I am trying to replace a pattern between the lines of a file.
Specifically, I would like to replace ,\n & with , &\n in large and multiple files. This actually moves the symbol & to the previous line. This is very easy with CTR H, but I found it difficult with sed.
So, the initial file is in the following form:
A ,
& B -,
& C ),
& D ,
& E (,
& F *,
# & G -,
& H ,
& I (,
& J ,
K ?,
The output-desired form is:
A , &
B -, &
C ), &
D , &
E (, &
F *, &
# & G -,
H , &
I (, &
J ,
K ?,
Following previous answered questions on stackoverflow, I tried to convert it with the commands below:
sed ':a;N;$!ba;s/,\n &/&\n /g' file1.txt > file2.txt
sed -i -e '$!N;/&/b1' -e 'P;D' -e:1 -e 's/\n[[:space:]]*/ /' file2.txt
but they fail if the symbol "#" is present in the file.

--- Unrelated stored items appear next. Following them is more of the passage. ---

Calculated properties

crystal, system, functional, remark, lower limit of the common logarithm of the Mo(110)-to-SiO2 uptake-rate ratio at 150 °C, lower limit of the common logarithm of the Mo(110)-to-SiO2 uptake-rate ratio at 250 °C, lower limit of the common logarithm of the Mo(110)-to-SiO2 uptake-rate ratio at 350 °C, upper limit of log10(R_Mo(110)/R_SiO2) for uptake at 150 °C, upper limit of log10(R_Mo(110)/R_SiO2) for uptake at 250 °C, upper limit of log10(R_Mo(110)/R_SiO2) for uptake at 350 °C
"bare molybdenum(110) versus amorphous SiO2, OH coverage 4.1 nm⁻²", "initial uptake of tricarbonyl(trimethylenemethane)ruthenium after the inhibitor aniline (100 Pa; a full layer wherever it stays), partial pressure of the precursor: 10 Pa", transition-state theory on optB88-vdW//r2SCAN+rVV10 (no better than guessing on published processes), "r2SCAN+rVV10 missed its lab check on sticking probabilities; first steps on ideal surfaces, not a film's selectivity; one patch of a glass that a learned potential made; the limits are for a further step that takes 1 s or no time; the reference surface relaxed to a lower form; the slab has a lower form; this approach missed its lab check on selectivity; uptake on Mo(110) is rough", -12.8, -13.2, -13.3, -10.8, -6.9, -3.9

When PdNa2O3 [C2/m, no. 12] (temp. 600 K) is calculated with DFT (r2SCAN), the frequency below which phonons contribute 50% of κL is 99 1/cm and the frequency below which phonons contribute 90% of κL is 233 1/cm.
We ran r2SCAN+rVV10 on In2BaTe2Se2 [Cccm, no. 66] (temp. 300 K) and found that its frequency below which phonons contribute 50% of κL is 27 1/cm and its frequency below which phonons contribute 90% of κL is 82 1/cm.
We ran r2SCAN+rVV10 on Fe2RaSe4 [I4/m, no. 87] (temp. 300 K) and found that its frequency below which phonons contribute 50% of κL is 74 1/cm and its frequency below which phonons contribute 90% of κL is 266 1/cm.
We ran DFT (r2SCAN) on ZnGeAs2 [P-4m2, no. 115] (temp. 600 K) and found that its frequency below which phonons contribute 50% of κL is 51 1/cm and its frequency below which phonons contribute 90% of κL is 117 1/cm.
When Mg2Si2As3P [C2, no. 5] (temp. 300 K) is calculated with DFT (r2SCAN), the frequency below which phonons contribute 50% of κL is 48 1/cm and the frequency below which phonons contribute 90% of κL is 118 1/cm.
We ran r2SCAN+rVV10 on Pt2Se3S [P-3m1] (at 300 K) and found that its frequency below which phonons contribute 50% of κL is 58 1/cm and its frequency below which phonons contribute 90% of κL is 115 1/cm.
When ZnHoCsSe3 [Cmcm, no. 63] (temp. 300 K) is calculated with r2SCAN+rVV10, the frequency below which phonons contribute 50% of κL is 39 1/cm and the frequency below which phonons contribute 90% of κL is 102 1/cm.
When BiInPt2Ti2 [I-42d, no. 122] (temp. 300 K) is calculated with DFT (r2SCAN), the frequency below which phonons contribute 50% of κL is 38 1/cm and the frequency below which phonons contribute 90% of κL is 90 1/cm.
When RbVP2S7 [C2] (at 300 K) is calculated with r2SCAN+rVV10, the frequency below which phonons contribute 50% of κL is 49 1/cm and the frequency below which phonons contribute 90% of κL is 246 1/cm.
We ran DFT (r2SCAN) on C49 HfSi2 (temp. 300 K) and found that its frequency below which phonons contribute 50% of κL is 78 1/cm and its frequency below which phonons contribute 90% of κL is 247 1/cm.
When Sn3Ba2O8 [C2/m, no. 12] (temp. 600 K) is calculated with DFT (r2SCAN), the frequency below which phonons contribute 50% of κL is 51 1/cm and the frequency below which phonons contribute 90% of κL is 155 1/cm.
We ran r2SCAN+rVV10 on InGdBa3S6 [R-3c, no. 167] (temp. 600 K) and found that its frequency below which phonons contribute 50% of κL is 34 1/cm and its frequency below which phonons contribute 90% of κL is 119 1/cm.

Is there any way to replace the matched pattern simpler, let's say:
sed -i 's/,\n &/, &\n /g' file
Thank you in advance!
CodePudding user response:
Using sed
$ sed ':a;N;s/\n \ \(&\) \(.*\)/ \1\n \2/;ba' input_file
A , &
B -, &
C ), &
D , &
E (, &
F *,
# & G -, &
H , &
I (, &
J ,
CodePudding user response:
If you use GNU sed and your file does not contain NUL characters (ASCII code 0), you can use its -z option to process the whole file as one single string:
$ sed -Ez ':a;s/((\`|\n)[^\n#]*,)((\n[^\n#]*#[^\n]*)*)(\n[[:blank:]]*)&/\1 \&\3\5 /g;ta' file
A , &
B -, &
C ), &
D , &
E (, &
F *, &
# & G -,
H , &
I (, &
J ,
K ?,
This corresponds to your textual specification and to your desired output for the example you show. But it is a bit complicated. Instead of processing lines that end with a newline character it processes sub-strings that begin with a newline character (or the beginning of the file) and end before the next newline character. Let's name these "chunks".

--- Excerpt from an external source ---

Calculated properties

BiCuCoSn [No. 156] by vdW-DF-C09 => electronic DOS in a window of about ±0.2 eV centered on the Fermi energy 0.663 states/eV per atom, mean carrier speed at the Fermi energy 4.619 10⁵ m/s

Calculated properties

Within MS-B86bl, ytterbium oxide chloride in R-3m (remark: 4f levels left out) is found to have a theoretical E_g of 4.93 eV.

Eu2O2Se in P-3m1 was studied in PBEsol, where its near-Fermi-level density of states (DOS, window half-width ≈ 0.4 eV) equals 2.119 states/eV per atom, its spin polarisation near the Fermi level equals 97.09 %, its maximum zone-centre vibrational frequency of the computational cell equals 440.3 cm-1 and its highest spin magnetic moment among all atomic sites equals 6.136 μB.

We basically search for a sequence of chunks in the form AB*C where A is a chunk (possibly the first) not containing #, B* is any number (including none) of chunks containing #, and C is a chunk starting with a newline, followed by spaces and &.
A is matched by (\<backstick>|\n)[^\n#]*, which means beginning-of-file-or-newline, followed by any number of characters expect newline and #, followed by a comma.
B is matched by \n[^\n#]*#[^\n]* which means newline, followed by any number of characters expect newline and #, followed by # and any number of characters expect newline.
C is matched by \n[[:blank:]]* which means newline, followed by any number of blanks and a &.
If we find such a sequence we add a space and a & at the end of A, we do not change B*, and we replace the first & in C by a space.
And we repeat until no such sequence is found.